Suppose ${\displaystyle G}$ is a group that is an Aut-cyclic group (?): the Automorphism group (?) ${\displaystyle \operatorname {Aut} (G)}$ is a Cyclic group (?). Then, ${\displaystyle G}$ is an Abelian group (?).

Related facts

• Finite and cyclic automorphism group implies cyclic
• Classification of finite groups with cyclic automorphism group
• Cyclic automorphism group not implies cyclic
• Finite abelian and abelian automorphism group implies cyclic

Facts used

1. Group acts as automorphisms by conjugation
2. Cyclicity is subgroup-closed
3. Cyclic over central implies abelian

Proof

Given: A group ${\displaystyle G}$. The automorphism group ${\displaystyle \operatorname {Aut} (G)}$ is cyclic.

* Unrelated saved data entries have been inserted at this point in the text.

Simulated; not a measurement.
{"formula": "Co4NiPt", "space_group": "Pmmm", "property": "magnetic ground state among collinear orders", "method": {"name": "r²SCAN", "program": "dft", "known_error": "On metals of V to Ni other than oxides and halides in our tests, it told rightly whether a magnet has a net moment or is an antiferromagnet in 82 of 96, made strong magnets' net moments 14% too large on average, and gave moments to 13 of 22 that have no magnetic order. Its competing phases and elements may have used any of our builds. Put on one zero, their energies agreed within 0.13 meV per atom in nine of ten, but about one magnetic run in fifty ended in another state."}, "notes": ["The moments are spins alone, and a site's is that within a sphere whose radius is about 0.4 of its atom's shortest bond.", "A label such as Co1 counts that element's sites, in the structure's order.", "The values with spin–orbit coupling rest on a further run, with no atom moved and the spins started along c. All the others leave it out.", "Moments that are too large can reverse the polarisation's sign, as they do in iron.", "r²SCAN puts the magnetic metals Cr, Fe and Co too low in energy beside many of their compounds, so one that has been made can seem unstable, most of all where that element is among its competing phases.", "In our tests r²SCAN made most magnetic metals' net moments too large, a few by over half. A weak moment can be several times too large, and even a large one may not be real."], "caution": "Some of these results are doubtful; see the notes after them.", "values": {"magnetic_order": "ferromagnetic", "kind_of_order_is_decided_in_this_method": true, "net_moment_μB_per_formula_unit": 8.77, "magnetisation_T": 1.46, "site_moments_μB": {"Co1": 2.04, "Co2": 2.02, "Ni": 0.83, "Pt": 0.38}, "spin_polarisation_at_fermi_level_percent": -71, "with_spin_orbit": {"sizes_of_spin_moments_μB": {"Co": 2.02, "Ni": 0.81, "Pt": 0.38}, "net_spin_moment_μB_per_formula_unit": 8.68}, "without_it_on_the_same_k_points": {"sizes_of_spin_moments_μB": {"Co": 2.02, "Ni": 0.81, "Pt": 0.38}, "net_spin_moment_μB_per_formula_unit": 8.69}, "list_of_orders": [{"order": "parallel spins", "energy_meV_per_magnetic_atom": 0}, {"order": "spins opposed in none of the Co1–Ni pairs at 2.41 Å, none of the Co2–Co2 pairs at 2.46 Å, none of the Co1–Co2 pairs at 2.48 Å and all of the Co1–Co1 pairs at 2.90 Å", "energy_meV_per_magnetic_atom": 26}, {"order": "spins opposed in half of the Co1–Ni pairs at 2.41 Å, all of the Co2–Co2 pairs at 2.46 Å, none of the Co1–Co2 pairs at 2.48 Å and all of the Co1–Co1 pairs at 2.90 Å (0.3 μB on Ni)", "energy_meV_per_magnetic_atom": 133}, {"order": "spins opposed in all of the Co1–Ni pairs at 2.41 Å, none of the Co2–Co2 pairs at 2.46 Å, all of the Co1–Co2 pairs at 2.48 Å and none of the Co1–Co1 pairs at 2.90 Å", "energy_meV_per_magnetic_atom": 236}]}, "structure": {"cell": {"a": 2.576, "b": 3.504, "c": 7.73}, "sites": [["Co", "2q", 0, 0, 0.3124], ["Co", "2t", 0.5, 0.5, 0.1589], ["Ni", "1a", 0, 0, 0], ["Pt", "1h", 0.5, 0.5, 0.5]], "relaxed_in": "r²SCAN", "starting_structure": "a calculated one from the Alexandria database"}, "ground_state": {"method": "r²SCAN", "program": "dft", "energy_above_hull_meV_per_atom": 84}, "notes_on_the_results": {"notes": ["By their coarse meshes of k-points, the list's energies can be several meV off.", "The polarisation is averaged over about 0.1 eV, and is negative since it favours the minority spin.", "This is the lowest state found from 35 collinear starts. The list's distances and energies, per Co or Ni atom, are from rougher runs with fewer k-points, on the structure relaxed from parallel spins. With the two compared states relaxed and with the full k-points, the best other state lies 24 meV per Co or Ni atom higher. The list leaves out further states, from +175 up."]}}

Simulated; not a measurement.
{"formula": "NiAuGa", "space_group": "C2/m", "property": "plasma frequency and Fermi velocity", "method": {"name": "r²SCAN", "program": "The DFT code and BoltzTraP2 26.3.1", "known_error": "In our tests on 28 metals, its plasma frequencies missed the measured ones by 13% in the median and were mostly too high, most of all in the magnets Fe and FeSn, at 1.7 and 2.6 times the measured."}, "notes": ["BoltzTraP2 interpolated the bands from 4779 irreducible k-points. The sums over the Fermi surface are at 300 K, without spin–orbit coupling. The plasma frequency is Drude's, unscreened. All electrons are taken to have one mean free path λ, which isn't calculated. Correlations that make electrons heavier are left out."], "values": {"plasma_frequency_eV": 4.6, "rms_fermi_velocity_1e5_m_per_s": 5.88, "resistivity_times_mean_free_path_1e-16_ohm_m2": 15.2, "lowest_plasma_frequency_eV": 4.33, "highest_plasma_frequency_eV": 4.75, "resistivity_times_mean_free_path_along_best_axis_1e-16_ohm_m2": 13.3, "resistivity_times_mean_free_path_along_worst_axis_1e-16_ohm_m2": 17.1}, "structure": {"cell": {"a": 5.318, "b": 5.34, "c": 6.151, "beta": 95.45}, "sites": [["Ni", "4g", 0, 0.2486, 0], ["Au", "4i", 0.2854, 0, 0.3346], ["Ga", "4i", 0.2224, 0, 0.7487]], "relaxed_in": "r²SCAN", "starting_structure": "a calculated one from the Alexandria database"}, "ground_state": {"method": "r²SCAN", "program": "dft", "energy_above_hull_meV_per_atom": 51, "magnetic_order": "none"}, "notes_on_the_results": {"notes": ["The plasma frequency is 4.75 eV at 8° from [10−1], 4.70 along b and 4.33 at 17° from [101], with a root mean square of 4.60. On their own k-mesh, these sums have 0.34 states per eV and atom at the Fermi level.", "The resistivity times λ is 13.3 × 10⁻¹⁶ Ω m² at 17° from [10−1], 15.7 along b and 17.1 at 22° from the normal to the bc plane, with a harmonic mean of 15.2."]}, "run_times": {"this_property": ["r²SCAN single point with band energies (6 atoms, 480 k-points, bands at 242 k-points): 25 s on 4 vCPUs (AMD EPYC).", "r²SCAN single point with band energies, 8 runs (6 atoms, 480 k-points): from 11 s (bands at 320 k-points) to 20 s (bands at 1,657 k-points) on 16 vCPUs (AMD EPYC), summing to 2.0 min.", "BoltzTraP2, band interpolation and Boltzmann transport, 3 runs (6 atoms, 6 bands): from 10 s (242 irreducible k-points) to 21 s (1,657 irreducible k-points) on 4 vCPUs (AMD EPYC), summing to 44 s.", "BoltzTraP2, band interpolation and Boltzmann transport (6 atoms, 6 bands, 4,779 irreducible k-points): 65 s on 32 vCPUs (AMD EPYC).", "Together these used 71 vCPU-minutes."]}}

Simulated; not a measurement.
{"formula": "KLaSiS4", "space_group": "P2_1", "property": "refractive index and optical absorption", "method": {"name": "r²SCAN+rVV10 by independent particles, moved to HSE06's gap, without excitons, local fields, phonons or spin–orbit coupling", "program": "dft", "known_error": "In our tests on 54 crystals with direct gaps over 1.2 eV, it missed the refractive index measured below the gap by 3% on average, while Abbe numbers were about a quarter too high, and absorption near the edge was often only half the measured."}, "notes": ["r²SCAN+rVV10 misplaces the f levels of La, so the transitions from or to them are unreliable.", "The onsets share the error of HSE06's gap. In our tests on 150 semiconductors to which it gave 1 to 4 eV, HSE06 missed the measured gap by 0.3 eV on average, and was up to about 1 eV too narrow in ionic ones.", "Coordinates of k are in the reciprocal axes of the conventional cell.", "The remaining notes are on the crystal's structure and ground state.", "The gap in r²SCAN+rVV10 is typically 20 to 30% too narrow, by our tests."], "values": {"refractive_index_at_long_wavelengths": 2.17, "electronic_permittivity": 4.71, "refractive_index_at_589_nm": 2.25, "refractive_index_at_589_nm_by_polarisation": {"nearly perpendicular to the ab plane": 2.21, "along b": 2.25, "at 6° from a": 2.3}, "birefringence_at_long_wavelengths": 0.072, "birefringence_at_589_nm": 0.087, "abbe_number": 19, "onset_of_direct_absorption_at_1_per_μm_eV": 3.77, "onset_above_band_gap_eV": 0.15, "onset_of_direct_absorption_at_10_per_μm_eV": 4.4, "direct_absorption_at_589_nm_per_μm": 0, "efficiency_of_an_ideal_solar_cell_0.5_μm_thick_by_direct_absorption_percent": 0.3}, "structure": {"cell": {"a": 6.567, "b": 6.609, "c": 8.597, "beta": 107.56}, "sites": [["K", "2a", 0.2222, 0, 0.4324], ["La", "2a", 0.2679, 0.0113, 0.9477], ["Si", "2a", 0.2886, 0.4918, 0.1903], ["S", "2a", 0.0935, 0.4913, 0.3436], ["S", "2a", 0.108, 0.4686, 0.9383], ["S", "2a", 0.4869, 0.7519, 0.2264], ["S", "2a", 0.4892, 0.7495, 0.7643]], "relaxed_in": "r²SCAN+rVV10", "starting_structure": "a calculated one from the Materials Project"}, "ground_state": {"method": "r²SCAN+rVV10", "program": "dft", "energy_above_hull_meV_per_atom": 0, "magnetic_order": "none"}, "notes_on_the_results": {"notes": ["Every transition is moved up by 0.58 eV, which makes the least direct gap 3.70 eV, as in HSE06. The band gap in HSE06 is 3.62 eV, and without phonons nothing is absorbed between the two.", "The transition across r²SCAN+rVV10's least direct gap, at a point near k = (0.42, 0, −0.08), is weak: its Kane energy 2|p|²/m is 0.26 eV, as a mean over polarisations. The first transition at that point whose mean Kane energy is 1 eV or more lies 1.36 eV higher.", "Some polarisation reaches 1 per μm at 3.70 eV, and at 4.17 eV all of them do, a spread of 0.47 eV. The first polarisation lies along b and the last nearly perpendicular to the bc plane, 90° apart.", "Up to 11 eV, the mean ε₂, smoothed, has a peak of 8.0 at 7.5 eV."]}, "run_times": {"this_property": ["HSE06 single point with band energies (14 atoms, 18 k-points, bands at 7 k-points): 41 s on 16 vCPUs (AMD EPYC).", "r²SCAN+rVV10 single point with independent-particle optics, 2 runs (14 atoms, 54 k-points): 56 s (1 k-point for the optics, 53 empty bands) and 13 min (89 empty bands) on 4 vCPUs (AMD EPYC).", "Together these used 66 vCPU-minutes."]}}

To prove: ${\displaystyle G}$ is abelian.

Proof:

Step no.	Assertion/construction	Facts used	Given data used	Previous steps used	Explanation
1	Let ${\displaystyle Z}$ be the center of ${\displaystyle G}$. Then, ${\displaystyle G/Z}$ is isomorphic to a subgroup of ${\displaystyle \operatorname {Aut} (G)}$, called the inner automorphism group ${\displaystyle \operatorname {Inn} (G)}$.	Fact (1)			[SHOW MORE] By Fact (1), ${\displaystyle G}$ acts as automorphisms on itself by conjugation, with the kernel being ${\displaystyle Z}$, so that ${\displaystyle G/Z}$ is isomorphic to a subgroup of ${\displaystyle \operatorname {Aut} (G)}$. This is the subgroup of inner automorphisms and is called ${\displaystyle \operatorname {Inn} (G)}$.
2	${\displaystyle G/Z}$ is a cyclic group.	Fact (2)	${\displaystyle \operatorname {Aut} (G)}$ is cyclic	Step (1)	Step-fact-given combination direct.
3	${\displaystyle G}$ is abelian	Fact (3)		Steps (1), (2)	Fact-step combination direct.